The title “Pineapple Express” refers to one plot element that turns out to be perhaps the movie’s most influential character: an especially potent kind of marijuana. It’s Pineapple Express that Saul Silver (James Franco) sells to Dale Denton (Seth Rogen), a sample that only Silver has. And it’s Pineapple Express that Dale is smoking when he witnesses a murder. And it’s due to drug cartels warring over Pineapple Express that that murder takes place. Now the killers, played by Gary Cole and the Puerto Rican actress Rosie Perez, spot the Pineapple Express that Dale dropped when he fled in terror, and they set out to kill Saul and his customer.

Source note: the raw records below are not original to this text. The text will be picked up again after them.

Computed values

[HSE06 hybrid DFT] Ba3TaNbCrO9 (P3m1) (remark: doubtful: it includes the strain energy of another functional's geometry): energy of mixing from Ba3Ta2CrO9 and Ba3Nb2CrO9 in the P-3m1 structure = -5.361 meV/atom
[r2SCAN meta-GGA] FePt8 (110) surface (I4/mmm, No. 139), thickness t = 11.7 Å: surface energy = 2.0 J/m2
[DFT (PBEsol)] Zr5GeN8 (I-4, No. 82): volume = 11 Å³/atom
[DFT-LDA] Al3N2P (Cm, No. 8), neutral P vacancy (site 2 of 2), 36-atom host supercell, chemical potentials taken from the elemental phases (remark: doubtful: it includes the strain energy of another functional's geometry): formation energy = 1.9 eV
[DFT (PBEsol)] BaYCo4P4 (101) surface (P4/mmm, No. 123), thickness t = 10.6 Å: density of states within about 0.2 eV of the Fermi level = 0.611 states/eV per atom
[sX-LDA] TlBr (10-10) surface (P6_3/mmc, No. 194), thickness t = 11.6 Å: ionization potential = 5.5 eV
[DFT (PBEsol)] TaNb2O6 (P42/mnm): formation energy = -2.6 eV/atom
[rVV10] W3MoS5Te3 (P3m1), neutral S vacancy (site 1 of 5), 36-atom cell: mean outward shift of the defect site's first shell of neighbours = -0.065 Å, largest shift of a host atom = 0.067 Å
[r2SCAN meta-GGA] ordered Mg0.8Zn0.2S0.8Te0.1Se0.1 (Cm, No. 8): electron effective mass = 0.24 m_e
[optB86b-vdW] Y5InTe4 (I4/m), (100) surface, 9.6 Å film (remark: doubtful: it includes the strain energy of another functional's geometry): surface energy = 0.9 J/m2
[MACE-MPA-0 (machine-learned potential)] Hf2Ta3Nb2C7 (I4mm, No. 107): shear modulus (Hill average) = 213.5 GPa, Young's modulus (Hill average) = 527.4 GPa, elastic constant C11 = 610.4 GPa, elastic constant C12 = 233.5 GPa, elastic constant C13 = 152.7 GPa, elastic constant C33 = 687.1 GPa
[PBEsol+DMFT] Ru3Co3Ni2Al4 (P2/m, No. 10): largest lasting moment of a d shell in the paramagnet = 0.408 μB, largest instantaneous moment of a d shell = 1.463 μB, mass enhancement of the quasiparticles = 1.534
[HSE06 hybrid DFT] LaPdTl (P31m), Ge substituting for Tl, 1 in 9: density of states within about 0.4 eV of the Fermi level = 0.501 states/eV per atom
[DFT-LDA] Sc6RuGa2 (P-62m), (10-10) surface, 13.2 Å film: density of states within about 0.2 eV of the Fermi level = 1.360 states/eV per atom
[r²SCAN+rVV10] Ti2ZnN MAX phase, Ti-site Nb, 1 out of 16: substitution energy = 0.9 eV
[MS1] CrAl7 (Fm-3m, No. 225), neutral He interstitial defect, in the aluminum-rich limit, using a cell of 32 atoms (remark: doubtful: it includes the strain energy of another functional's geometry): formation energy = 3.7 eV
[HSE06 hybrid DFT] ordered In0.4Al0.6P0.8Sb0.2 (11-20) surface (R3m, No. 160), thickness t = 4.1 Å: calculated band gap = 2.6 eV
[DFT (PBEsol)] Ni2CuAl4 (010) surface (Amm2, No. 38), thickness t = 4.1 Å: surface energy = 2.1 J/m2
[HISS] Zn2Si33C35 (P1), middle pair (remark: doubtful: it includes the strain energy of another functional's geometry): interaction energy of the pair (negative for attraction) = -0.130 eV
[r2SCAN meta-GGA] Fe3GaSn2 (P6/mmm, No. 191), neutral Ga on the Sn site, cell size N_atoms = 36: mean outward shift of the defect site's first shell of neighbours = -0.058 Å, largest shift of a host atom = 0.094 Å
[RS-DDH] Mg3Zn4O7 (Imm2, No. 44), neutral Zn vacancy (site 2 of 2), cell size N_atoms = 28: calculated widest gap near the Fermi level = 1.851 eV, net spin moment of the cell = 2 μB, largest spin moment on one atom = 0.458 μB
[HSE06 hybrid DFT] Ta5Mo4Co (110) surface (P4/mmm, No. 123), thickness t = 4.5 Å: work function = 4.6 eV
[MACE-MPA-0 (machine-learned potential)] CaCo2SiP (I4mm, No. 107): formation energy = -0.8 eV/atom
[HSE06 hybrid DFT] CrNi5Zn4 (110) surface (P4/mmm, No. 123), thickness t = 3.6 Å: calculated band gap = 0.0 eV
[MACE-MPA-0 (machine-learned potential)] La2AsSb (R-3m), Se substituting for As, 1 in 7: substitution energy = -1.3 eV
[PBEsol+DMFT] Fe2Al, (0001) slab, around 10 Å thick, {111} surface in the parent cubic setting, substitutional Cr on the outermost Fe sites: largest lasting moment of a d shell in the paramagnet = 4.412 μB, largest instantaneous moment of a d shell = 4.487 μB
[PET-OMat-S (machine-learned potential)] CoNi2InSb (P-6m2), neutral Sb vacancy, 30-atom cell, from the pure elements: formation energy = 1.8 eV
[N12] LaPtAs (11-20) surface (P-6m2, No. 187), thickness t = 6.5 Å: work function = 3.3 eV
[PET-OMat-S+D3(BJ) (machine-learned potential)] PtN2 (Pa-3, No. 205), Pt-site Ru, 1 out of 8: substitution energy = 0.3 eV
[r2SCAN meta-GGA] Ti2WAl (P4/mmm, No. 123), Al-site Ni, 1 out of 8: substitution energy = 0.9 eV
[TASK] ordered Ta0.5Nb0.5Co2 (P-6m2, No. 187): density of states within about 0.4 eV of the Fermi level = 1.045 states/eV per atom, spin polarisation near the Fermi level = -34.17 %, largest spin moment on one atom = 1.820 μB
[r²SCAN+SOC] beta-Na2ThF6 (10-10) surface, thickness t = 20.7 Å: calculated smallest direct gap = 7.251 eV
First-principles data

- RhNiCu6 [P4/mmm], Ag dopant on a Cu site (next to 8 Cu and 4 Rh), 1-in-24 replacement: TM density of states within about 0.4 eV of the Fermi level 0.786 states/eV per atom
- AuCu5Sn4 [P1]: DFT-PBEsol density of states within about 0.4 eV of the Fermi level 0.318 states/eV per atom
- TiWCo4 [P-6m2], vanadium dopant on a Ti site, 1-in-6 replacement: DFT-PBEsol density of states within about 0.4 eV of the Fermi level 1.466 states/eV per atom, spin polarisation near the Fermi level -3.51 %, net spin moment of the cell 7.676 μB, largest spin moment on one atom 0.501 μB
- AgCu5P [P4/mmm], neutral vacancy on the Cu sublattice (12-fold site), supercell size: 28 atoms: DFT-PBEsol density of states within about 0.4 eV of the Fermi level 0.370 states/eV per atom
- V4Rh4Co [I4/mmm], Au dopant on a Rh site, 1-in-12 replacement: SG4 density of states within about 0.4 eV of the Fermi level 1.118 states/eV per atom
- CaZr3N4 [P63/mmc], Hf substituting for Zr (site 2 of 2), 1 in 18: DFT-PBEsol density of states within about 0.4 eV of the Fermi level 0.249 states/eV per atom
- Pd13In3 [Amm2], Ga dopant on an In site (next to 1 In and 11 Pd), 1-in-6 replacement: DFT-PBEsol density of states within about 0.4 eV of the Fermi level 0.858 states/eV per atom
- Sc4SbTe3 [Cmmm]: vdW-DF-C09 density of states within about 0.4 eV of the Fermi level 0.694 states/eV per atom
- MgPd2Ga [Fm-3m], neutral vacancy on the Ga sublattice, supercell size: 32 atoms: WC density of states within about 0.4 eV of the Fermi level 0.421 states/eV per atom
- Ag3AsSe4 [P-43m]: r2SCAN+SOC density of states within about 0.4 eV of the Fermi level 0.379 states/eV per atom
- Bi2Sn3As6 [Cm], vanadium dopant on a Sn site (site 3 of 3), 1-in-9 replacement: SOGGA density of states within about 0.4 eV of the Fermi level 0.423 states/eV per atom, spin polarisation near the Fermi level 23.88 %, net spin moment of the cell 2.543 μB, largest spin moment on one atom 2.139 μB
- rock-salt manganese mononitride [Fm-3m], Pb dopant on a Mn site, 1-in-16 replacement: DFT (r2SCAN) (remark: not the ground state) density of states within about 0.4 eV of the Fermi level 0.385 states/eV per atom, spin polarisation near the Fermi level 36.47 %, largest spin moment on one atom 3.606 μB
- AgCu2Al2 [P4/mbm], neutral Al on the Ag site, supercell size: 40 atoms: BLYP density of states within about 0.4 eV of the Fermi level 0.289 states/eV per atom
- V5RuGa2 [P-4m2], Fe dopant on a vanadium site (site 1 of 2), 1-in-20 replacement: r2SCAN+rVV10 density of states within about 0.4 eV of the Fermi level 0.829 states/eV per atom
- TaMoS3Te [Pm], N dopant on a S site (site 1 of 6), 1-in-12 replacement: optB88-vdW density of states within about 0.4 eV of the Fermi level 0.424 states/eV per atom
- TaMoS3Se [R3m]: rVV10 density of states within about 0.4 eV of the Fermi level 0.391 states/eV per atom
- Ca4Bi2Sb [I-42d], neutral vacancy on the Bi sublattice, supercell size: 28 atoms: DFT-PBEsol density of states within about 0.4 eV of the Fermi level 0.369 states/eV per atom
- Ca2Pd4AlGe3 [P-4m2], In dopant on an Al site, 1-in-4 replacement: DFT (r2SCAN) density of states within about 0.4 eV of the Fermi level 0.484 states/eV per atom
- La3Cu [Pnma], Co dopant on a Cu site, doped with 25% cobalt: DFT-PBEsol density of states within about 0.4 eV of the Fermi level 1.261 states/eV per atom
- AlB3P2As2 [P3m1]: TPSS density of states within about 0.4 eV of the Fermi level 0.147 states/eV per atom
- MnFe2Co3Ni6 [P2/m], neutral Fe on the Co site (next to 2 Co, 2 Fe, 2 Mn and 6 Ni), supercell size: 24 atoms: DFT-PBEsol density of states within about 0.4 eV of the Fermi level 1.056 states/eV per atom, spin polarisation near the Fermi level -10.01 %, net spin moment of the cell 32.16 μB, largest spin moment on one atom 2.748 μB
- Y2BiO2 [I4/mmm], Cd dopant on an Y site, doped with 25% cadmium: WC density of states within about 0.4 eV of the Fermi level 0.237 states/eV per atom
- La6Pd9Au3Si2Sb10 [P2], far pair: optB88-vdW density of states within about 0.4 eV of the Fermi level 0.378 states/eV per atom
- Zr6C3N2 [C2/m], neutral vacancy on the C sublattice (site 1 of 2), supercell size: 33 atoms: OFR2 density of states within about 0.4 eV of the Fermi level 0.376 states/eV per atom
- Hf2V3Rh [R-3m], Sc dopant on a Hf site, 1-in-8 replacement: hybrid DFT (HSE06) (remark: doubtful: the average over energy may be far from the value at the Fermi level itself, and can even change the other way) density of states within about 0.4 eV of the Fermi level 0.563 states/eV per atom
- ordered Ta0.5Nb0.5Mo [P4/mmm], W dopant on a Mo site, doped with 12.5% tungsten: DFT-PBEsol density of states within about 0.4 eV of the Fermi level 0.718 states/eV per atom
- InCr4CoSe8 [I-4m2], Br dopant on a Se site (next to 3 Cr and 1 In), 1-in-16 replacement: hybrid DFT (HSE06) density of states within about 0.4 eV of the Fermi level 0.107 states/eV per atom, spin polarisation near the Fermi level 92.43 %, net spin moment of the cell 20.97 μB, largest spin moment on one atom 3.670 μB
- Ru6RhAl7 [P4/mmm], Ni dopant on a Ru site (site 3 of 3), doped with 16.7% nickel: optPBE-vdW density of states within about 0.4 eV of the Fermi level 0.633 states/eV per atom
- FeIr4Al3 [P4/mmm], neutral vacancy on the Al sublattice (site 3 of 3), supercell size: 32 atoms: DFT (r2SCAN) density of states within about 0.4 eV of the Fermi level 0.170 states/eV per atom, spin polarisation near the Fermi level 22.81 %, net spin moment of the cell 17.8 μB, largest spin moment on one atom 3.474 μB
- zeta phase FeZn13: r2SCAN+rVV10 density of states within about 0.4 eV of the Fermi level 0.270 states/eV per atom
- YSi3 [I4/mmm], vanadium dopant on an Y site (site 2 of 2), 1-in-8 replacement: hybrid DFT (HSE06) density of states within about 0.4 eV of the Fermi level 0.306 states/eV per atom, spin polarisation near the Fermi level 6.24 %, largest spin moment on one atom 2.674 μB
- Cu3SbTe4 [I-42m], neutral Cu on the Sb site, supercell size: 40 atoms: r2SCAN+SOC density of states within about 0.4 eV of the Fermi level 0.432 states/eV per atom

{"compound": "Ce2LuO6Y", "space_group": "P3m1", "method": "SevenNet-l3i5 (machine-learned potential)", "VRH shear modulus G [GPa]": 33.20, "Young's modulus E in the Hill approximation [GPa]": 91.10, "elastic modulus C11 [GPa]": 200.4, "elastic modulus C12 [GPa]": 129.9, "elastic modulus C13 [GPa]": 80.35, "elastic modulus C33 [GPa]": 134.1}
{"compound": "CdCoF4", "space_group": "Cmmm", "method": "GGA-PBEsol", "VRH shear modulus G [GPa]": 26.88, "Young's modulus E in the Hill approximation [GPa]": 74.13, "largest atomic spin magnetic moment [μB]": 2.674, "VRH Poisson's ratio": 0.379, "longitudinal sound velocity vl (polycrystalline) [km s⁻¹]": 5.176, "transverse sound velocity vt of the polycrystalline aggregate [km s⁻¹]": 2.285}
{"compound": "Mg4MnO5", "space_group": "I4/mmm", "method": "MACE-MPA-0 (machine-learned potential)", "remark": "without LO-TO splitting", "ω_max(Γ) [1/cm]": 516}
{"compound": "Ru3SiSnY", "space_group": "P-6m2", "method": "r²SCAN", "density of states N(E) averaged over approximately EF ± 0.2 eV [states/eV per atom]": 0.697, "spin polarization near EF [%]": -27.85, "largest atomic spin magnetic moment [μB]": 0.488}
{"compound": "Bi2O3", "space_group": "Fd-3m", "system": "(111) biaxial strain, ε∥ = +1%, ε⊥ = 0", "method": "HSE06@PBE", "computed band gap [eV]": 3.95, "lab value": "unstrained Bi2O3 (tetragonal): band gap 2.78 eV"}
{"compound": "ordered In0.5Ga0.5P0.5Sb0.5", "space_group": "R3m", "method": "PBE+D3(BJ)", "volume [A^3/atom]": 27.1}
{"compound": "ErGa2", "space_group": "P6/mmm", "system": "(10-10) biaxial strain, ε∥ = +1%, ε⊥ = 0", "method": "SCAN", "computed band gap [eV]": 0.00}
{"compound": "NiO8Ta2Zn2", "space_group": "C2/c", "method": "PBE+U", "largest atomic spin magnetic moment [μB]": 1.800}
{"compound": "Ti2W2Cu", "space_group": "Cm", "method": "EAM (force field)", "remark": "doubtful: it relaxed to a cell whose proportions differ from the given one's by over 8%; without LO-TO splitting", "ω_max(Γ) [1/cm]": 308}
{"compound": "Se8Sn3Zr", "space_group": "P-3m1", "system": "(0001) in-plane biaxial strain of -1.5%", "method": "r²SCAN", "average electron effective mass [m0]": 0.50}
{"compound": "B2GaSb3", "space_group": "Cc", "method": "GGA-PBEsol", "average electron effective mass [m0]": 0.28}
{"compound": "HgO14P4V2", "space_group": "P-1", "system": "(010) in-plane biaxial strain of -2%", "method": "AM05", "magnetization M [μ_B/atom]": 0.14}
{"compound": "Mn2PdRu", "space_group": "P4/mmm", "method": "PET-OMat-S (machine-learned potential)", "remark": "doubtful: it relaxed to a cell whose proportions differ from the given one's by over 8%", "VRH shear modulus G [GPa]": 56.09, "Young's modulus E in the Hill approximation [GPa]": 150.1, "elastic modulus C11 [GPa]": 200.9, "elastic modulus C12 [GPa]": 146.5, "elastic modulus C13 [GPa]": 129.7, "elastic modulus C33 [GPa]": 185.1}
{"compound": "HSeY", "space_group": "P-6m2", "system": "ε = +2.4% along [11-20], all other strain components zero", "method": "DFT-LDA", "remark": "without LO-TO splitting", "ω_max(Γ) [1/cm]": 1113}
{"compound": "Ag2AsClTl2", "space_group": "Pmn2_1", "system": "-1% [001] uniaxial strain", "method": "GGA-PBE", "longest Ag bond length in the first coordination shell [Å]": 2.712, "⟨ε⊥⟩ [%]": 0.423}
{"compound": "ZrAs", "space_group": "Fm-3m", "method": "r2SCAN+rVV10", "volume [A^3/atom]": 20.2, "lab value": "ZrAs (P63/mmc): volume 20.16 Å³/atom (diffraction)"}
{"compound": "WMo3S8", "space_group": "Imm2", "system": "+2.4% biaxial strain in the (010) plane", "method": "DFT-LDA", "average electron effective mass [m0]": 0.61}
{"compound": "SSeW", "space_group": "P-6m2", "method": "DFT-LDA", "computed band gap [eV]": 0.83, "lab value": "SSeW (P3m1): optical gap 1.9 eV (film, 1 layer, 0 K, photoluminescence)"}
{"compound": "CoNiB2", "space_group": "P4/mmm", "method": "GGA-PBE", "density of states N(E) averaged over approximately EF ± 0.2 eV [states/eV per atom]": 0.447, "average electron speed at the Fermi level [10⁵ m/s]": 4.290, "spin polarization near EF [%]": 19.20, "largest atomic spin magnetic moment [μB]": 0.574, "directionally averaged bare plasma frequency [eV]": 6.184, "in-plane Drude plasma frequency [eV]": 6.521}
{"compound": "GaSe", "system": "2D slab", "method": "PW91", "EA [eV]": 3.79}
{"compound": "NaO2V", "space_group": "C2/m", "system": "(100) in-plane biaxial strain of +1.6%", "method": "GGA-PBEsol", "magnetization M [μ_B/atom]": 0.00}
{"compound": "HfSnTe4", "space_group": "I-4", "system": "(001) in-plane biaxial strain of +1.2%", "method": "GGA-PBE", "volume [A^3/atom]": 41.4}
{"compound": "Hf2O8SiZr", "space_group": "Cm", "method": "GGA-PBE", "⟨dNN⟩ (Si site, 8-fold coordination) [Å]": 2.329}
{"compound": "Cd5Se2Te3", "space_group": "I-4m2", "method": "DFT-LDA", "volume [A^3/atom]": 31.1}
{"compound": "AsIn3PSb", "space_group": "Imm2", "method": "GGA-PBE", "frequency of the lowest Γ-point optical mode (negative values denote imaginary frequencies) [1/cm]": 42.49}
{"compound": "As4Fe4RbSr", "space_group": "C2/m", "system": "lattice fixed to that of KSrFe4As4", "method": "rSCAN", "magnetization M [μ_B/atom]": 0.85}
{"compound": "LiInTe2", "space_group": "I-42d", "system": "on the lattice of LiGaTe2", "method": "GGA-PBEsol", "avg. NN distance rNN [Å]": 2.640, "⟨dNN⟩ (In site, 4-fold coordination) [Å]": 2.745}
{"compound": "HfZr2N3", "space_group": "P-3m1", "method": "GGA-PBE", "E_form [eV per atom]": -1.76}
{"compound": "Ge3S2Se", "space_group": "P-3m1", "method": "PBE0", "remark": "doubtful: the step to a band edge, which was taken from another method's bands, may not hold here", "computed minimum vertical band gap [eV]": 0.394}
{"compound": "F3O4PSn3", "space_group": "R3", "system": "+1.6% [1-100] uniaxial strain", "method": "GGA-PBE", "lattice constant c [Å]": 4.715, "density [g/cm3]": 4.031, "avg. NN distance rNN [Å]": 1.865, "shortest F nearest-neighbour distance [Å]": 2.118, "longest F bond length in the first coordination shell [Å]": 2.342, "⟨ε⊥⟩ [%]": -0.259, "lab value": "unstrained F3O4PSn3 (R3): a = 11.87, c = 4.69 Å (diffraction)"}
{"compound": "MoSe4Ta", "system": "2D slab", "method": "GGA-PBE", "density of states N(E) averaged over approximately EF ± 0.2 eV [states/eV per atom]": 0.575}
{"compound": "ordered In0.5Ga0.5P", "space_group": "P3m1", "system": "(0001) in-plane biaxial strain of -1.5%", "method": "GFN1-xTB (tight binding)", "frequency of the lowest Γ-point optical mode (negative values denote imaginary frequencies) [1/cm]": 39.26}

“Pineapple Express,” the movie, is an unexpected and interesting combination of three different genres, only one of which comes across in the synopsis I just gave you. It’s a hilarious comedy; it’s a buddy picture, about two friends adventuring and bonding; and, as you can gather from the above paragraph, it’s a crime story that eventually becomes excessively violent. That may just be this movie’s biggest surprise: that a Judd Apatow-produced comedy with the usual cast and improvisational style – usually associated with comedies about boy-men growing up like “The 40-Year-Old Virgin,” “Knocked Up” and “Superbad” – suddenly climaxes in shootouts, explosions, dead bodies and tons of blood. But, jeez, they sure do make that violence funny.